I think it’s a decent piece of work (better, actually, than I expected on the basis of papers released during the research phase), but I can’t really improve on this blog by Professor Richard Moorhead on why, as he puts it, everyone is happy with it but nobody is smiling.
Nobody knows exactly what went on in the six months between the first draft being submitted – to time – in December and the final report being published on Tuesday, but the assumption seems to be that it was ‘de-fanged’ in the interim.
This of course assumes that someone needed to sink their teeth into the present system. It’s not perfect, but on the whole seems to work OK (at least up to the point of qualification) – there were a lot of ‘if it ain’t broke, don’t fix it’ comments during the last 18 months.
And even if the team behind the report did think there were deeper problems with the system, they were probably canny enough to realise that they wouldn’t get very far by recommending fundamental change. That’s perhaps why the Legal Services Consumer Panel didn’t get its long-wished-for recommendation for competence testing, even though post-qualification competence is an issue that arguably needs grasping more firmly than making CPD more reflective.
It is important to remember that the LETR was never going to be the final word on reform of education and training – that was not its purpose. It was commissioned by the Solicitors Regulation Authority, Bar Standards Board and ILEX Professional Standards to provide them with the evidence needed for policy making, under the beady eye of the Legal Services Board.
And this, in fact, is where the problem has always lain in my eyes.
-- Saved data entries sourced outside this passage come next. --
W 7.13 8.533 6.698
W 2.158 9.913 6.738
W -1.007 6.493 6.782
W -0.861 9.127 6.897
W 2.419 0.806 8.822
W 5.151 1.581 8.84
W 5.329 4.187 8.812
W 2.926 6.074 8.845
W 5.586 6.901 8.8
W 0.663 8.235 8.797
W 5.884 9.587 8.842
W 10.27 0.147 8.935
W 7.779 2.132 8.904
W 2.677 3.381 8.923
W -0.002 2.846 8.979
W 8.038 4.804 9.005
W 0.378 5.478 8.972
W 8.186 7.487 9.051
W 3.196 8.925 9.097
O -0.467 7.143 10.118
O 4.951 8.305 10.234
O -0.767 4.473 10.322
O 4.724 5.699 10.443
O 7.838 0.745 10.608
O 7.787 3.366 10.628
O 8.177 8.928 10.559
O 5.149 0.64 10.675
O -0.254 1.53 10.682
O 1.817 5.853 10.681
O 7.694 6.199 10.732
O 2.026 8.461 10.793
O 2.415 0.647 10.86
O 3.068 3.324 10.938
Hf 6.506 2.042 11.553
Hf 1.447 2.205 11.658
Hf 5.974 7.129 11.698
Hf 0.699 7.218 11.824
Hf 9.328 0.102 12.052
Hf 8.416 4.781 12.075
Hf 3.18 4.977 12.06
Hf 2.21 10.068 12.157
O 6.654 3.849 12.718
O 6.032 8.903 12.676
O 1.438 3.946 12.766
O 0.63 8.887 12.917
O -0.711 6.221 12.999
O 4.623 6.318 13.025
O 0.121 1.28 13.172
O 5.352 1.275 13.161
O 7.999 1.33 13.178
O 7.234 6.255 13.232
O 2.714 1.339 13.29
O 1.971 6.345 13.251
O 3.305 8.872 13.481
O 8.532 8.921 13.513
O 9.369 3.806 13.553
O 4.043 3.898 13.589
Hf 5.795 4.904 14.244
Hf 4.976 9.956 14.177
Hf 0.497 4.903 14.261
Hf -0.377 9.996 14.291
Hf 9.329 2.121 14.7
Hf 4.044 2.163 14.713
Hf 3.232 7.222 14.697
Hf 8.499 7.212 14.656
O 5.796 3.192 15.346
O 4.99 8.236 15.295
O 0.487 3.178 15.352
O -0.373 8.231 15.354
O 7.918 0.738 15.691
O 1.772 5.798 15.725
O 7.068 5.792 15.723
O -0.033 0.743 15.815
O 5.282 0.736 15.776
O 2.621 0.754 15.754
O -0.884 5.795 15.75
O 4.425 5.811 15.764
O 2.305 8.251 16.146
O 3.14 3.201 16.192
O 8.436 3.186 16.169
O 7.599 8.233 16.154
Hf 6.702 2.126 16.832
Hf 0.555 7.182 16.833
Hf 5.864 7.179 16.828
Hf 1.402 2.145 16.862
Hf 3.142 4.943 17.27
Hf 8.432 4.931 17.259
Hf 2.309 9.984 17.268
Hf 7.595 9.961 17.28
O 1.404 3.89 17.926
O 6.697 3.876 17.918
O 0.569 8.924 17.924
O 5.852 8.923 17.912
O 0.119 1.267 18.316
O 5.415 1.275 18.297

Relaxed structures: Zn

In pure Zn, a fraction x of the Zn atoms was replaced by Cd. Every composition used one cell of 4 atoms, and the atoms and the lattice relaxed.

Zn3Cd (Imm2), unstable to distortion according to a learned potential, relaxed in PBEsol (VASP):
{"group": "Imm2", "cell": {"a": 2.723, "b": 10.061, "c": 4.709}, "sites": [["Cd", "2b", 0, 0.5, 0.677], ["Zn", "2a", 0, 0, 0.6736], ["Zn", "4d", 0, 0.2588, 0.3247]]}

ZnCd (C2/m), relaxed in PBEsol (VASP):
{"group": "C2/m", "cell": {"a": 11.61, "b": 2.797, "c": 4.769, "beta": 111.44}, "sites": [["Cd", "4i", 0.1077, 0.5, 0.3077], ["Zn", "4i", 0.1494, 0, 0.8369]]}

ZnCd3 (Immm), relaxed in PBEsol (VASP):
{"group": "Immm", "cell": {"a": 2.877, "b": 4.63, "c": 12.255}, "sites": [["Cd", "2b", 0, 0.5, 0.5], ["Cd", "4i", 0, 0, 0.2977], ["Zn", "2d", 0, 0.5, 0]]}

Cd (Cmcm), relaxed in PBEsol (VASP):
{"group": "Cmcm", "cell": {"a": 2.953, "b": 5.132, "c": 5.543}, "sites": [["Cd", "4c", 0, 0.3329, 0.75]]}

Whatever the LETR came up with, it is what the regulators then do with it that in the end matters.
If I take one message from the report, and this fits very well with the direction of travel of legal regulation more broadly, it is about common/equivalent standards across the breadth of the regulated legal profession. But I see little prospect of the regulators acting with much unity in response to the report, and it will take a lot of effort by the LSB to bring them into line.
A good example is common training of solicitors and barristers. The report is distinctly cool on the prospect (“the LETR research data demonstrated quite a high level of resistance to complementary or inter-professional training”). But SRA chairman Charles Plant seems determined to push in this direction, even though the Bar is likely to tell him to take a running jump (more than anyone the Bar seems happy with its training regime).
It is a long-running cause. Mr Plant was one of two solicitor members of the last significant review of legal education and training – the 1996 report by what was then the Lord Chancellor’s Advisory Committee on Legal Education and Conduct (ACLEC). This recommended an initial post-graduate common professional legal studies course lasting 15-18 weeks ahead of (for would-be solicitors) six months of in-service training, a 15-18 week legal practice course, and then a training contract of six to 12 months. The report went nowhere except a dusty shelf at the then Lord Chancellor’s Department.
Seventeen years on, maybe Mr Plant sees this as his opportunity finally to get reform moving.
The report does make some radical suggestions – such as introducing a scheme as pioneered in Ontario that would allow regulated independent practice by paralegals, or removing wills and advocacy from the legal practice course and instead having them as separately accredited skills.
But I don’t expect them to come close to happening. The initial focus, I suspect, will be on smaller wins to make the current system more flexible and cut out unnecessary regulation – which will undoubtedly help a good deal – while the bigger work on common day one outcomes, and possibly greater harmonisation of standards, trundles on very slowly in the background. With a new director of education and training about to be announced and Mr Plant’s commitment to making a difference in this area, I expect most of the activity to be at the SRA.
The frequent problem in the legal profession of herding cats springs to mind, and the researchers recognise this. The report says: “The relative failure of previous reports to make substantial changes to [education and training] has often reflected an inability to mobilise the support of key stakeholders, despite the excellence of many of those reports and no lack of endeavour in the attempts to institute reforms.
“As this report shows, many of the themes to be addressed by LETR are not new. The impasse needs to be resolved.”
I’m afraid my confidence that it will be is not high.